Sometimes you just want piece of chocolate pie. This is a simple chocolate mousse pie recipe really hit the spot for my husband and I last week. This recipe uses a simple technique I’ve used previously when experimenting with creamy pie textures. The technique involves melting the chocolate and folding it into some freshly made whipped cream. The mousse has a smooth, velvety texture, tastes rich, and is easy to make. For beset results, make this pie one day before you plan on serving it so that it has time to solidify in the fridge.
For a vegan version of this pie, simply make my Vegan Chocolate Mousse recipe and use it as the filling. To make the crust, you can use vegan butter and oreo cookies. And to make this recipe gluten-free, simply use Glutino Chocolate Vanilla Creme Cookies to make the crust!
If I can’t find chocolate crumbs or don’t have the time, I like to buy the pre-made crusts from the grocery store (they are usually located in the baking aisle). My favorite is the oreo crust, but if you can’t find it, chocolate crust works as well. Also, I usually make this pie without strawberries, but if you have them, they always a great addition.
CHOCOLATE MOUSSE PIE: (vegan option, gluten-free option)
(makes 1 pie)
1 cup chocolate cookie crumbs (or oreo cookie crumbs)
3 T butter, melted (or vegan butter)
1 Oreo-Pie Crust or Chocolate-Pie Crust (pre-made)
Filling (non-vegan option)
2 cups semi-sweet or dark chocolate chips
1/2 cup water
2 T light corn syrup
2 1/2 cup heavy whipping cream
1 T white sugar
strawberries, halved (optional)
Filling (vegan option) – simply follow directions to make this vegan mousse.
- For Pie Crust: Mix crumbs & butter thoroughly. Get a pie pan or disposable foil pie pan and press mixture evenly on the bottom of the pan. Set aside.
- For the Filling: Put the chocolate chips in a mixing bowl. In a small saucepan, mix the water and corn syrup. Bring to a boil over medium heat and simmer for 1 minute. Immediately pour over the chocolate chips and blend (using hand blender if possible) until the chocolate mixture is smooth. Cool completely to room temperature.
- While the chocolate cools, beat 1 1/2 cup of whipping cream to form stiff peaks. With a rubber spatula, fold cooled chocolate into whipped cream and mix thoroughly. Note: be sure to combine the two by FOLDING.
- Cover and refrigerate for 4-24 hours.
- A few hours before serving, beat remaining 1 cup cream to form soft peaks. Add sugar. Beat to form stiff peaks. Dollop the whipped cream on top of the pie and serve!
(note: the key to good filling consistency is to make sure you fold the whipped cream into the chocolate mixture properly)

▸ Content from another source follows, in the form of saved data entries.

Calculated properties

Task: estimate the r2SCAN result for Pb4Hg3Rh3Cs2 (P6/mmm, hexagonal).
Answer: volumetric mass density 8.84 g/cc, decomposition energy ΔEd (compound minus competing phases) 33 meV atom⁻¹, E_coh per atom 2.72 eV per atom and density of states at the Fermi level 0.66 per eV per atom

Q: What does r²SCAN+U give for brownmillerite Fe2Sr2O5 (Ima2, orthorhombic)?
A: The volumetric mass density is 4.98 g/cc and the decomposition energy ΔEd (compound minus competing phases) is -22 meV atom⁻¹.

Task: estimate the r2SCAN result for AuYRa2O6 (Fm-3m, cubic).
Answer: volumetric mass density 9.08 g/cc, decomposition energy ΔEd (compound minus competing phases) -24 meV atom⁻¹ and E_coh per atom 5.00 eV per atom

Q: What does r²SCAN+rVV10 give for Sn2NdSb2 (P4/nmm, tetragonal)?
A: The volumetric mass density is 7.26 g/cc and the density of states at the Fermi level is 0.486 per eV per atom.

Q: What does r2SCAN give for RaBa2O6 (I4/mmm, tetragonal)?
A: The volumetric mass density is 6.43 g/cc, the decomposition energy ΔEd (compound minus competing phases) is 6 meV atom⁻¹ and the E_coh per atom is 4.55 eV per atom.

Q: What does r2SCAN give for TiP2O7 (Pa-3)?
A: The volumetric mass density is 2.73 g/cc, the decomposition energy ΔEd (compound minus competing phases) is 26 meV atom⁻¹ and the E_coh per atom is 5.80 eV per atom.
Measurements on TiP2O7 (cubic, Pa-3) find a density of 3.106 g/cm³ (x-ray data).

Task: estimate the PBEsol result for V2MgO6 (C2/c, monoclinic).
Answer: volumetric mass density 3.02 g/cc

Task: estimate the r2SCAN result for TlPd (Pmmm, orthorhombic) (spin-paired calculation).
Answer: volumetric mass density 11.85 g/cc and density of states at the Fermi level 0.43 per eV per atom

Task: estimate the r2SCAN result for UWC2 (Pnma).
Answer: volumetric mass density 14.58 g/cc, decomposition energy ΔEd (compound minus competing phases) -168 meV atom⁻¹, E_coh per atom 7.54 eV per atom and density of states at the Fermi level 0.56 per eV per atom

Q: What does r²SCAN+U+rVV10 give for MoSbCl8 (Immm, orthorhombic)?
A: The volumetric mass density is 3.24 g/cc.

Q: What does r2SCAN give for U2Co3Si5 (Ibam)?
A: The volumetric mass density is 8.91 g/cc, the decomposition energy ΔEd (compound minus competing phases) is -11 meV atom⁻¹, the E_coh per atom is 5.41 eV per atom and the density of states at the Fermi level is 0.36 per eV per atom.
In the lab, it shows a density of 8.79 g/cm³ (X-ray density, X-ray diffraction).

Q: What does r²SCAN+rVV10 give for LaTeBr (Pmmn, orthorhombic)?
A: The volumetric mass density is 4.90 g/cc, the decomposition energy ΔEd (compound minus competing phases) is 112 meV atom⁻¹ and the E_coh per atom is 4.71 eV per atom.

Task: estimate the PBE result for MgGd3 (I4/mmm, tetragonal).
Answer: volumetric mass density 6.75 g/cc, decomposition energy ΔEd (compound minus competing phases) 47 meV atom⁻¹, E_coh per atom 3.14 eV per atom and density of states at the Fermi level 1.32 per eV per atom

Q: What does r2SCAN give for BP3 (R-3m, rhombohedral)?
A: The volumetric mass density is 2.41 g/cc, the decomposition energy ΔEd (compound minus competing phases) is 360 meV atom⁻¹, the E_coh per atom is 3.97 eV per atom and the density of states at the Fermi level is 0.17 per eV per atom.

Task: estimate the r²SCAN+rVV10 result for K3WOHS4 (Pmn21).
Answer: volumetric mass density 3.06 g/cc, decomposition energy ΔEd (compound minus competing phases) -24 meV atom⁻¹ and E_coh per atom 4.18 eV per atom

Task: estimate the r²SCAN+rVV10 result for ReBaO3Cl3 (Cc, monoclinic).
Answer: volumetric mass density 4.45 g/cc and E_coh per atom 4.87 eV per atom

Q: What does r²SCAN+U give for CoCs2O3 (Cmce, orthorhombic)?
A: The volumetric mass density is 4.76 g/cc.

Q: What does r2SCAN give for Tl2PdSr (Cmcm, orthorhombic)?
A: The volumetric mass density is 9.69 g/cc, the decomposition energy ΔEd (compound minus competing phases) is -26 meV atom⁻¹, the E_coh per atom is 3.00 eV per atom and the density of states at the Fermi level is 0.49 per eV per atom.

Q: What does r2SCAN give for RuScSr2O6 (I4/m, tetragonal)?
A: The volumetric mass density is 5.47 g/cc, the decomposition energy ΔEd (compound minus competing phases) is -69 meV atom⁻¹ and the E_coh per atom is 5.87 eV per atom.

Task: estimate the r2SCAN result for Bi5Ca4Li5Na2 (I-4, tetragonal).
Answer: volumetric mass density 4.48 g/cc, decomposition energy ΔEd (compound minus competing phases) 100 meV atom⁻¹ and E_coh per atom 2.63 eV per atom

Task: estimate the r2SCAN result for Ti4BaO9 (Pmmn, orthorhombic).
Answer: volumetric mass density 4.50 g/cc, decomposition energy ΔEd (compound minus competing phases) 4 meV atom⁻¹ and E_coh per atom 6.68 eV per atom
In experiments on it, the density is 4.55 g/cm³ (orthorhombic).

Task: estimate the r²SCAN+rVV10 result for VAlI6 (C2/m, monoclinic).
Answer: volumetric mass density 4.55 g/cc, decomposition energy ΔEd (compound minus competing phases) 71 meV atom⁻¹ and E_coh per atom 2.82 eV per atom

Task: estimate the r2SCAN result for MoO3-II.
Answer: volumetric mass density 4.60 g/cc, decomposition energy ΔEd (compound minus competing phases) 28 meV atom⁻¹ and E_coh per atom 5.58 eV per atom
Experiment gives MoO3 (orthorhombic layer structure, Pbnm, Pnma) a density of 4.709 g/cm³ (298 K, from lattice parameters). Experiment gives MoO3 (rhombic, Pnma) a cohesive energy of 5.5367 eV per atom (0 K).

Q: What does r²SCAN+rVV10 give for Co4W7B7Te2 (Cm, monoclinic)?
A: The volumetric mass density is 12.42 g/cc, the decomposition energy ΔEd (compound minus competing phases) is 216 meV atom⁻¹, the E_coh per atom is 6.58 eV per atom and the density of states at the Fermi level is 0.37 per eV per atom.

Task: estimate the r2SCAN result for Ba2ScReO6 (Fm-3m).
Answer: volumetric mass density 7.34 g/cc, E_coh per atom 6.19 eV per atom and density of states at the Fermi level 0.378 per eV per atom

Q: What does r2SCAN give for witherite (BaCO3) (Pnma)?
A: The volumetric mass density is 4.30 g/cc, the decomposition energy ΔEd (compound minus competing phases) is -391 meV atom⁻¹ and the E_coh per atom is 6.09 eV per atom.
In experiments on it, the density is 4.3 g/cm³ (witherite).

Task: estimate the PBE result for PtMg2 (Fddd, orthorhombic).
Answer: volumetric mass density 7.04 g/cc, decomposition energy ΔEd (compound minus competing phases) 8 meV atom⁻¹, E_coh per atom 3.54 eV per atom and density of states at the Fermi level 0.35 per eV per atom

Q: What does r2SCAN give for Hf2CdSrO6 (Pmn2_1, orthorhombic)?
A: The volumetric mass density is 8.30 g/cc, the decomposition energy ΔEd (compound minus competing phases) is 29 meV atom⁻¹ and the E_coh per atom is 6.45 eV per atom.

Task: estimate the PBE result for Ir2DyB (P6_222, hexagonal).
Answer: volumetric mass density 14.60 g/cc, decomposition energy ΔEd (compound minus competing phases) 82 meV atom⁻¹ and density of states at the Fermi level 0.55 per eV per atom

Task: estimate the r2SCAN result for Co2V3O8H3 (R3, rhombohedral).
Answer: volumetric mass density 4.50 g/cc, decomposition energy ΔEd (compound minus competing phases) 73 meV atom⁻¹ and E_coh per atom 5.12 eV per atom

Task: estimate the r2SCAN result for CuLi3S2 (P3m1, trigonal).
Answer: volumetric mass density 2.51 g/cc, decomposition energy ΔEd (compound minus competing phases) 102 meV atom⁻¹ and E_coh per atom 3.50 eV per atom

Task: estimate the PBE result for Li3Rh4SiB2 (P4/mbm).
Answer: volumetric mass density 6.50 g/cc, decomposition energy ΔEd (compound minus competing phases) 114 meV atom⁻¹, E_coh per atom 4.98 eV per atom and density of states at the Fermi level 0.27 per eV per atom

Add Strawberries (optional):
- Before adding chocolate filling to the pie crust, stand the strawberry halves around the outside edge of the pan, touching, side by side, pointed ends up, with the cut sides against the side of the pan. Then pour the chocolate filling in surrounding the strawberries (note: strawberries may still be sticking out)
- Before serving, you can also add a few strawberry halves on top of the dolloped whipped cream.